From the workshop with the DSO’s we found the main challenge of operating a hydrogen grid is about balancing the hydrogen grid. There are several factors that contribute to this challenge:

1. Increasing dynamics in supply and demand, like changing user profiles, increasing local supply and local storage and line-pack
2. From a stand-alone gas grid to a multi-connection grid. Observed trends are: connection to other DSO’s, connection to Gasunie backbone and connection to E-grid (bi-directional)
3. Get access to real time data, on both Demand and Supply.

The workshop delivered many ideas on how to address the main challenges:

1. Monitoring. Real-time data of Supply, Demand and Storage. Measurements in the grid (stations, pipes): Flow, Pressure, Quality and Temperature.
2. Modelling. Real-time capacity models with coupling to externals: E-grid, Gasunie, other DSO’s. And tooling for short term transition planning from natural gas to hydrogen.
3. Control. Controlling the priority of suppliers which can feed into the network.

The main results of literature study on mainly foreign DSO’s are globally in line with the results from the Dutch state of the art investigation and the main outcomes of the workshop.

Both the literature study and the outcome of the workshop with the DSO’s gives an indication of the desired situation of digitalization of the (future) hydrogen grid.  Especially, the ‘HOW’ topics can be compared with the current situation to come to  a qualitatively description on the technology gaps.

From technology point of view we come to the following summary of the technology gap in digitalization of the hydrogen grid.

Combining the technology readiness and timing, results in a preliminary prioritization of the technology gaps for modelling, monitoring and control.

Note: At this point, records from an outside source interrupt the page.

Relaxed structures from a DFT study of the aqueous equilibrium [WO2(C2H4O2)(OH)2(H2O)] ⇌ [WO2(C2H3O2)(OH)2(H2O)]⁻ + H⁺; ligand, in any protonation state: acetate

They can include metastable forms and fragments. Learned potentials proposed many of the starting structures.

A dissolved species (2 C, 6 H, 6 O and 1 W atoms, singlet), relaxed in B3LYP-D4 in a continuum of water:
15
pbc="F F F"
W -0.049 -0.893 1.321
O -1.058 -0.101 -0.55
C -0.621 1.062 -0.304
C -0.874 2.241 -1.169
O 0.103 1.152 0.759
H 0.011 2.374 -1.815
H -0.985 3.146 -0.556
H -1.755 2.075 -1.801
O 1.308 -0.855 2.394
O -1.437 -0.715 2.331
O -0.314 -2.696 0.779
O 1.56 -0.93 -0.379
H 0.403 -3.171 0.326
H 2.4 -1.341 -0.116
H 1.308 -1.348 -1.219

A dissolved species (2 C, 8 H, 7 O and 1 W atoms, singlet), relaxed in B3LYP-D4 in a continuum of water:
18
pbc="F F F"
W 0.967 -0.222 1.66
O -1.521 1.006 -0.61
C -0.786 0.082 -1.169
C -1.136 -0.264 -2.579
O 0.158 -0.463 -0.568
H -0.634 -1.189 -2.886
H -2.227 -0.355 -2.685
H -0.807 0.564 -3.227
O -0.666 -1.136 2.043
O -0.288 1.361 1.608
O 1.877 -1.796 1.058
O 1.639 -0.144 3.234
O 2.175 0.969 0.767
H -1.45 -1.094 1.473
H 0.174 2.207 1.49
H 1.943 1.379 -0.082
H -1.143 1.218 0.319
H 1.725 -2.123 0.156

A dissolved species (2 C, 4 H, 5 O and 1 W atoms, singlet), relaxed in B3LYP-D4 in a continuum of water:
12
pbc="F F F"
W 1.382 1.058 -0.027
O 0.307 -0.326 1.183
C -0.628 -0.508 0.323
C -1.743 -1.456 0.536
O -0.482 0.186 -0.74
H -2.626 -1.14 -0.033
H -1.414 -2.439 0.156
H -1.962 -1.554 1.607
O 1.551 2.271 1.184
O 2.846 0.155 -0.107
O 1.328 2.091 -1.607
H 1.441 1.664 -2.475

A dissolved species (2 C, 8 H, 7 O and 1 W atoms, singlet), relaxed in B3LYP-D4 in a continuum of water:
18
pbc="F F F"
W 0.736 1.718 0.516
O -0.724 -1.54 0.892
C -0.446 -1.29 -0.361
C -0.735 -2.397 -1.321
O 0.03 -0.201 -0.725
H -0.455 -2.108 -2.34
H -0.178 -3.296 -1.013
H -1.808 -2.643 -1.275
O -1.012 2.304 -0.007
O 1.498 2.029 -1.213
O 2.118 0.517 1.059
O 1.273 3.154 1.28
O -0.263 0.743 1.975
H -0.545 -0.7 1.449
H -1.71 1.673 -0.245
H 1.359 1.374 -1.917
H 2.011 -0.446 1.11
H -1.148 1.108 2.135

A dissolved species (2 C, 8 H, 7 O and 1 W atoms, singlet), relaxed in B3LYP-D4 in a continuum of water:
18
pbc="F F F"
W 0.066 1.629 0.166
O 0.001 -0.042 -0.974
C 0.47 -1.262 -1.03
C 0.196 -1.977 -2.321
O 1.088 -1.785 -0.095
H 0.633 -1.402 -3.152
H 0.612 -2.991 -2.302
H -0.892 -2.017 -2.487
O -0.176 2.605 1.797
O -1.005 2.572 -0.819
O 0.988 0.142 1.646
O 1.656 2.11 -0.32
O -1.814 0.474 0.958
H 0.455 2.464 2.521
H -1.726 -0.492 1.009
H -2.113 0.759 1.838
H 1.125 -0.718 1.148
H 0.436 -0.069 2.417

A dissolved species (2 C, 8 H, 7 O and 1 W atoms, singlet), relaxed in B3LYP-D4 in a continuum of water:
18
pbc="F F F"
W -1.359 -0.193 1.259
O 0.397 -1.929 -1.193
C 0.825 -0.695 -1.126
C 1.948 -0.343 -2.043
O 0.346 0.129 -0.325
H 1.872 -0.901 -2.986
H 1.969 0.739 -2.22
H 2.888 -0.638 -1.546
O 0.205 -0.312 2.383
O -2.568 -0.132 2.493
O -1.428 -1.851 0.666
O -2.331 0.702 -0.148
O -0.792 2.033 1.581
H -0.336 -2.065 -0.508
H 1.084 -0.288 1.974
H -1.879 0.9 -0.984
H 0.112 2.212 1.889
H -0.954 2.633 0.834

A dissolved species (2 C, 6 H, 6 O and 1 W atoms, singlet), relaxed in B3LYP-D4 in a continuum of water:
15
pbc="F F F"
W -0.698 -1.201 -0.871
O 0.815 0.507 -0.62
C -0.029 1.146 0.068
C 0.224 2.484 0.662
O -1.152 0.535 0.257
H 1.082 2.965 0.178
H 0.445 2.339 1.733
H -0.678 3.107 0.586
O 0.346 -1.689 1.15
O -1.285 -0.589 -2.372
O -1.978 -2.195 -0.263
O 0.688 -2.372 -1.437
H 1.096 -2.214 -2.305
H -0.134 -1.446 1.96
H 1.259 -1.378 1.275

A dissolved species (2 C, 6 H, 6 O and 1 W atoms, singlet), relaxed in B3LYP-D4 in a continuum of water:
15
pbc="F F F"
W -1.814 -0.04 -0.183
O 0.149 -0.514 0.621
C 1.355 -0.28 0.368
C 2.431 -0.89 1.197
O 1.714 0.511 -0.591
H 2.118 -1.879 1.552
H 3.372 -0.945 0.635
H 2.583 -0.239 2.075
O -2.035 -1.741 -0.44
O -0.611 1.127 -1.264
O -3.287 0.581 -1.205
O -2.27 0.41 1.43
H -3.6 1.494 -1.087
H -0.967 1.524 -2.075
H 0.861 0.882 -1.033

A dissolved species (2 C, 8 H, 7 O and 1 W atoms, singlet), relaxed in B3LYP-D4 in a continuum of water:
18
pbc="F F F"
W -1.418 -0.904 -0.24
O 0.058 0.654 0.132
C 1.152 0.712 0.816
C 1.864 2.038 0.813
O 1.606 -0.267 1.448
H 1.183 2.815 1.191
H 2.122 2.306 -0.224
H 2.773 2.006 1.427
O 0.184 -1.718 -1.565
O -1.587 0.206 -1.813
O -2.569 0.041 0.92
O -0.376 -1.858 1.013
O -2.51 -2.153 -0.668
H 0.482 -1.395 1.288
H -2.202 -0.118 -2.492
H 0.463 -1.136 -2.293
H 0.992 -2.048 -1.136
H -2.216 0.82 1.385

A dissolved species with 12 outer waters (2 C, 32 H, 19 O and 1 W atoms, singlet), relaxed in B3LYP-D4 in a continuum of water:
54
pbc="F F F"
W 1.528 -0.68 2.18
O 2.612 -2.307 -0.743
C 2.088 -1.166 -1.098
C 2.105 -0.858 -2.559
O 1.582 -0.388 -0.266
H 1.094 -1.044 -2.955
H 2.334 0.205 -2.711
H 2.822 -1.495 -3.091
O 3.149 0.351 1.936
O 1.489 -0.677 3.91
O 2.175 -2.281 1.783
O -0.283 -1.078 1.723
O 0.706 1.371 1.971
H 2.5 -2.428 0.265
H 3.287 0.914 1.13
H -1.114 -0.561 1.964
H 1.29 2.174 1.958
H -0.16 1.637 1.567
O -1.1 -1.562 -4.808
H -1.055 -0.858 -5.475
H -0.197 -1.915 -4.77
O 2.314 3.538 1.962
H 2.898 3.275 2.717
H 1.941 4.404 2.183
O -3.269 -3.65 0.508
H -3.681 -4.192 -0.181
H -2.42 -3.32 0.108
O 3.863 2.238 3.787
H 3.418 2.076 4.633
H 3.64 1.455 3.226
O 3.432 2.101 -0.135
H 3.022 2.795 0.425
H 2.727 1.815 -0.738
O -0.968 -2.599 -0.468
H -1.236 -1.924 -1.135
H -0.667 -2.068 0.306
O -4.309 0.038 -1.595
H -4.93 -0.319 -2.248
H -3.41 -0.225 -1.921
O -4.461 -1.177 0.892
H -4.097 -2.083 0.749
H -4.455 -0.762 -0.003
O -1.766 -0.66 -2.28
H -1.535 -0.941 -3.196
H -1.189 0.113 -2.078
O -0.164 1.413 -1.437
H 0.29 1.991 -2.069
H 0.541 0.882 -0.999
O -2.522 0.187 2.247
H -2.354 0.988 1.706
H -3.238 -0.307 1.768
O -1.525 2.259 0.722
H -1.117 2.083 -0.163
H -1.625 3.22 0.795

A dissolved species with 12 outer waters (2 C, 32 H, 19 O and 1 W atoms, singlet), relaxed in B3LYP-D4 in a continuum of water:
54
pbc="F F F"
W -0.088 -0.375 -1.085
O 1.709 -1.921 -3.629
C 2.186 -0.721 -3.404
C 3.35 -0.324 -4.25
O 1.689 0.041 -2.56
H 4.071 -1.151 -4.316
H 2.98 -0.12 -5.268
H 3.825 0.579 -3.847
O 1.432 -0.852 -0.028
O -1.317 -0.453 0.166
O -0.291 -1.923 -1.93
O -0.953 0.712 -2.366
O 0.595 1.658 -0.429
H 0.905 -2.079 -3.038
H 2.338 -0.438 -0.079
H -0.821 1.676 -2.587
H 1.204 1.745 0.354
H -0.139 2.316 -0.304
O -0.747 -4.183 -0.365
H 0.036 -4.743 -0.481
H -0.575 -3.392 -0.926
O 3.813 0.351 0.037
H 3.46 0.991 0.7
H 4.471 -0.177 0.513
O -1.522 3.335 -0.219
H -2.316 2.744 -0.125
H -1.609 4.031 0.448
O -1.171 -3.472 2.241
H -1.218 -4.274 2.783
H -1.006 -3.787 1.315
O -1.366 1.224 2.431
H -1.287 2.122 2.073
H -1.306 0.646 1.638
O 1.211 -1.997 2.471
H 0.372 -2.509 2.475
H 1.282 -1.646 1.554
O 1.059 0.515 3.576
H 1.121 -0.423 3.264
H 0.16 0.794 3.283
O -3.352 -1.904 1.39
H -2.715 -1.395 0.844
H -2.759 -2.521 1.868
O 2.29 1.919 1.651
H 1.896 1.421 2.423
H 2.455 2.822 1.961
O -3.491 1.458 -0.166
H -2.826 0.751 -0.273
H -3.866 1.267 0.722
O -0.837 3.328 -2.886
H -1.083 3.563 -1.962
H 0.062 3.672 -3.003
O -4.124 0.572 2.473
H -3.969 -0.363 2.206
H -3.217 0.891 2.665

A dissolved species with 12 outer waters (2 C, 32 H, 19 O and 1 W atoms, singlet), relaxed in B3LYP-D4 in a continuum of water:
54
pbc="F F F"
W -0.21 1.327 -1.033
O -0.78 0.024 -2.529
C -0.67 -1.208 -2.906
C -0.993 -1.475 -4.346
O -0.339 -2.125 -2.125
H -0.42 -0.789 -4.988
H -0.78 -2.517 -4.61
H -2.062 -1.262 -4.508
O -0.044 2.002 0.712
O -1.007 2.682 -1.772
O 0.32 -0.638 -0.048
O 1.439 1.42 -1.603
O -2.235 0.584 -0.291
H 0.617 1.642 1.378
H -2.431 -0.382 -0.433
H -2.372 0.727 0.689
H 0.085 -1.394 -0.644
H 0 -0.828 0.869
O 5.055 2.24 1.504
H 4.531 1.569 1.002
H 5.907 1.815 1.684
O 3.613 -2.234 -0.063
H 3.198 -2.662 0.701
H 3.112 -2.571 -0.847
O -2.828 -2.027 -0.669
H -3.122 -2.536 0.102
H -2.002 -2.446 -0.97
O -0.269 -0.804 2.583
H 0.519 -0.223 2.73
H -0.137 -1.598 3.123
O 3.384 0.469 0.229
H 3.477 -0.508 0.094
H 2.776 0.782 -0.474
O 1.74 0.97 2.362
H 2.249 1.592 2.937
H 2.376 0.705 1.649
O -1.655 3.217 3.467
H -2.045 3.268 4.352
H -1.97 2.358 3.105
O 2.292 -3.104 -2.306
H 1.347 -2.847 -2.288
H 2.288 -4.068 -2.412
O 3.418 2.701 3.664
H 4.099 2.561 2.958
H 3.815 2.344 4.473
O -2.461 0.778 2.363
H -3.269 0.393 2.737
H -1.732 0.141 2.574
O -4.255 1.568 -1.981
H -5.005 1.869 -1.447
H -3.555 1.342 -1.329
O -4.533 -1.132 -2.776
H -3.976 -1.539 -2.083
H -4.5 -0.175 -2.561

A dissolved species with 12 outer waters (2 C, 32 H, 19 O and 1 W atoms, singlet), relaxed in B3LYP-D4 in a continuum of water:
54
pbc="F F F"
W 0.261 1.179 -1.043
O -0.331 -0.387 -2.233
C -0.103 -1.657 -2.375
C -0.799 -2.306 -3.535
O 0.653 -2.293 -1.62
H -0.323 -1.953 -4.464
H -0.717 -3.398 -3.477
H -1.853 -1.996 -3.564
O 0.546 2.135 0.554
O -0.626 2.404 -1.913
O 1.033 -0.497 0.241
O 1.847 1.209 -1.797
O -1.616 0.478 -0.119
H 1.05 1.788 1.368
H -1.937 -0.466 -0.229
H -1.82 0.742 0.82
H 0.988 -1.332 -0.294
H 0.566 -0.648 1.11
O -0.152 -0.827 2.615
H -0.881 -0.172 2.626
H -0.571 -1.703 2.443
O -2.52 -1.992 -0.317
H -3.482 -2.006 -0.202
H -2.155 -2.471 0.468
O 4.107 -0.106 -0.869
H 3.894 -1.05 -0.907
H 3.299 0.343 -1.208
O -2.541 3.743 1.731
H -2.801 3.627 0.786
H -1.658 4.176 1.673
O 4.27 0.65 1.771
H 4.672 -0.089 2.252
H 4.222 0.348 0.829
O -2.171 1.173 2.399
H -2.293 2.153 2.235
H -3.042 0.848 2.674
O 0.43 -4.496 0.031
H 0.484 -3.822 -0.682
H 0.014 -5.268 -0.382
O -1.226 -3.216 1.765
H -0.608 -3.756 1.204
H -1.685 -3.845 2.341
O -3.087 3.402 -0.981
H -3.742 2.702 -1.125
H -2.248 3.033 -1.338
O 1.795 1.318 2.674
H 2.698 1.034 2.377
H 1.322 0.494 2.89
O 2.489 -0.221 -4.158
H 3.229 -0.786 -3.89
H 2.262 0.278 -3.346
O 0.009 4.738 1.241
H 0.273 3.835 0.949
H 0.577 4.93 2.002

A dissolved species (2 C, 7 H, 7 O and 1 W atoms, charge -1, singlet), relaxed in B3LYP-D4 in a continuum of water:
17
pbc="F F F"
W 1.642 -0.544 -0.92
O -1.919 -0.576 -0.533
C -1.276 -0.416 0.529
C -1.99 -0.23 1.845
O 0.01 -0.393 0.581
H -1.639 -0.984 2.566
H -1.733 0.759 2.256
H -3.078 -0.307 1.724
O 2.442 0.547 0.495
O 0.72 1.67 -1.355
O 2.837 -0.16 -2.133
O 2.079 -2.15 -0.394
O 0.171 -0.922 -2.103
H -0.727 -0.843 -1.676
H 0.787 2.261 -0.588
H -0.223 1.656 -1.587
H 1.898 0.631 1.293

To provide more quantitively information regarding the development of the main technologies for digitalization of the hydrogen grid, in the second part of the current HyDelta 2 project we will investigate a selection of the gaps in use cases:

1. Investigation on the number of flow sensors and pressure sensors needed in the grid. Investigate the added value of flow sensors?
2. Investigation on the added value of using demand profiles and intermittent supply profiles for balancing the hydrogen grid using storage by utilizing producer priority and grid pressure regulation.